##### EXTRACT TO READ

Transportation. It takes five minutes to walk from one end of the West End to the other. On Laurens Rd, it takes five minutes to walk from one store to another. (Ok, an exaggeration, but you get the point.)

I'm not saying it's not possible, but just very difficult. Redevelopment is actually easier in an area where things are run down and boarded up, due to cheaper costs.

I think ultimately, it would require mixed-use development over empty parking areas. Considering that thes businesses remain economically viable, convincing owners to sell parking areas for redevelopment purposes will be a hard sell.

You bring up some very good points breed. :thumbsup: A possible thought on the transportation....Pleasantburg Shopping Center is 3 or 4 buildings, it's the original "lifestyle center" from the 50's/60's. I could see both the city and the center adding lighted, landscaped walkable sidewalks...much like the picture below for Greenridge. Think about it....people are currently in love with outdoor shopping (look at the number walking on the sidewalk any given Saturday at Greenridge). Pleasantburg does have an advantage in that the parking lot is not mass....between Laurens and Half Moon Outfitters, I think that lot is maybe only four cars deep. The little strip center with Swad is two cars deep. These are small fifties parking lots. I could see this are being an "in town Greenridge", only it would be the real thing. Wouldn't want it to have mass/big box/department store retailers, but more of the kind of unique stores that are already there, with a few added specialty chains.

##########

● ACTION ITEM
Check each statement below against the passage on redevelopment and Pleasantburg Shopping Center. Reply yes or no for each, and quote the exact words that decide it.
1. The passage says that redevelopment is harder in an area where things are run down and boarded up.
2. According to the passage, the little strip center with Swad is two cars deep.
3. The passage describes the parking lots as large lots from the seventies.

##### GIVEN DATA

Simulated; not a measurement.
{"formula": "Mg5Ag", "space_group": "P-62m", "property": "relaxed structure and formation energy", "method": {"name": "r²SCAN", "program": "dft", "known_error": "On alloys and other crystals with few anions or none in our tests, it missed measured formation enthalpies by 0.05 eV per atom and volumes by 1.5% on average. Its competing phases and elements may have used any of our builds. Put on one zero, their energies agreed within 0.13 meV per atom in nine of ten, but about one magnetic run in fifty ended in another state."}, "notes": ["A learned potential took the relaxation's first steps, and DFT finished it. No distortion of lower symmetry was looked for, except any that an order of spins or orbitals brings, so the crystal may be unstable against one.", "The hull is built from a list of measured and predicted phases of these elements, in the same method. Most of those were relaxed by a learned potential and then loosely by DFT, which in a few left the potential's cell as it was.", "In our tests the cohesive energies of 22 transition metals missed by 0.4 eV per atom on average, and a compound carries its elements' errors in proportion.", "The states at the Fermi level are averaged over about 0.1 eV.", "A label such as Mg1 counts that element's sites, in the structure's order.", "The formation energy is relative to hcp Mg and fcc Ag.", "The relaxed crystal is itself among the listed phases, one from the Materials Project."], "structure": {"cell": {"a": 5.38, "c": 4.932}, "sites": [["Mg", "2c", "1/3", "2/3", 0], ["Mg", "3g", 0.3212, 0, 0.5], ["Ag", "1a", 0, 0, 0]], "relaxed_in": "r²SCAN", "before_relaxation": {"source": "a calculated one from the Open Quantum Materials Database", "space_group": "P-62m", "cell": {"a": 5.382, "c": 4.964}, "sites": [["Mg", "2c", "1/3", "2/3", 0], ["Mg", "3g", 0.3222, 0, 0.5], ["Ag", "1a", 0, 0, 0]]}}, "values": {"formation_energy_eV_per_atom": -0.063, "energy_above_hull_meV_per_atom": 29, "cohesive_energy_eV_per_atom": 1.97, "band_gap_eV": 0.0, "states_at_fermi_level_per_eV_per_atom": 0.26, "unenhanced_sommerfeld_coefficient_mJ_per_K2_per_mol_of_atoms": 0.62, "density_g_per_cm3": 3.08, "volume_Å3_per_atom": 20.61, "magnetic_order": "none", "dimensions_of_bonding": 3, "is_polar": false, "nearest_neighbours_Å": {"Mg–Mg": 2.99, "Mg–Ag": 3.01}, "neighbours": {"Mg1": "9 Mg (6 at 3.07 and 3 at 3.11 Å) and 3 Ag at 3.11 Å [anticuboctahedron]", "Mg2": "10 Mg (2 at 2.99, 4 at 3.07 and 4 at 3.16 Å) and 2 Ag at 3.01 Å [anticuboctahedron]", "Ag": "12 Mg (6 at 3.01 and 6 at 3.11 Å) [anticuboctahedron]"}, "lowest_mixture_of_other_formulas": [{"formula": "Mg26Ag7", "space_group": "Fm-3", "share_of_atoms": 0.786, "formation_energy_eV_per_atom": -0.117, "structure_is_from": "the Materials Project"}, {"formula": "Mg", "share_of_atoms": 0.214}], "energy_above_that_mixture_meV_per_atom": 29}, "notes_on_the_results": {"notes": ["Another structure of this formula, one from the Materials Project in space group R32, lies 9 meV per atom above the crystal.", "No moments survive from a start with parallel spins."]}, "run_times": {"relaxation_and_ground_state": ["The learned potential PET-MAD, first guess at the structure, which DFT may not use (6 atoms): 14 s on 4 vCPUs (Intel Xeon).", "r²SCAN single point, 4 runs (6 atoms): from 6 s (5×5×5 k-mesh, spin-polarised) to 10 s (7×7×7 k-mesh, spin-polarised, light settings) on 4 vCPUs (AMD EPYC), summing to 32 s.", "r²SCAN relaxation (6 atoms, 392 k-points, 5 steps): 13 s on 4 vCPUs (AMD EPYC).", "r²SCAN single point with band energies (6 atoms, 8×8×8 k-mesh, bands at 147 k-points): 13 s on 4 vCPUs (AMD EPYC).", "Together these used 4.8 vCPU-minutes."]}}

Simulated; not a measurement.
{"formula": "Fe4O5", "space_group": "Cmc2_1", "property": "the elastic constants, and the bulk, shear and Young's moduli", "method": {"name": "small strains, starting from the crystal as relaxed in AM05", "program": "VASP 6.6.1", "run_in": "AM05", "as_run": ["VASP strained the relaxed crystal, in AM05."], "in_general": "The cell is strained slightly along each independent direction, its atoms are relaxed, and the elastic constants are read from the stresses, in the ground state's own method and magnetic order. The moduli are Hill's means for a dense polycrystal at 0 K. They say how a perfect crystal gives at first, and nothing of when it yields or breaks. Our DFT code, VASP or ABINIT gives the forces and stresses, and our own scripts fit the constants to them. Outside our DFT code they also relax the atoms, and they correct VASP's stress for its cutoff.", "caveats": ["The ground state's runs didn't search the filling of the open d or f shell, so a state of lower energy, perhaps with a gap, may have been missed."]}, "notes": ["VASP strained the relaxed crystal, in AM05."], "structure": {"cell": {"a": 2.768, "b": 9.826, "c": 12.514}, "sites": [["Fe", "4a", 0, 0.004, 0], ["Fe", "4a", 0, 0.237, 0.1302], ["Fe", "4a", 0, 0.2507, 0.8722], ["Fe", "4a", 0, 0.4917, 0.2507], ["O", "4a", 0, 0.1278, 0.3006], ["O", "4a", 0, 0.1536, 0.7157], ["O", "4a", 0, 0.3472, 0.0023], ["O", "4a", 0, 0.4002, 0.4001], ["O", "4a", 0, 0.4179, 0.6133]], "relaxed_in": "AM05", "starting_structure": "a measured one from the Crystallography Open Database"}, "values": {"bulk_modulus_in_GPa": null, "shear_modulus_in_GPa": null, "Young's_modulus_in_GPa": null}, "notes_on_the_results": {"notes": ["Stiffness: no result. A strained cell's calculation didn't finish."]}, "run_times": {"this_calculation": ["The learned potential PET-OMat, finite-difference Hessian to precondition DFT's relaxation, 5 runs (18 atoms): 16 to 18 s each on 4 vCPUs (AMD EPYC), summing to 84 s.", "VASP, AM05 relaxation in a fixed cell for the elastic constants, unfinished (18 atoms, 2,205 k-points, spin-polarised): 5.0 h on 32 vCPUs (AMD EPYC).", "Together these used 160 vCPU-hours."]}}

##########

● WRITTEN ANSWER
1. No: "Redevelopment is actually easier in an area where things are run down and boarded up"
2. Yes: "The little strip center with Swad is two cars deep."
3. No: "These are small fifties parking lots."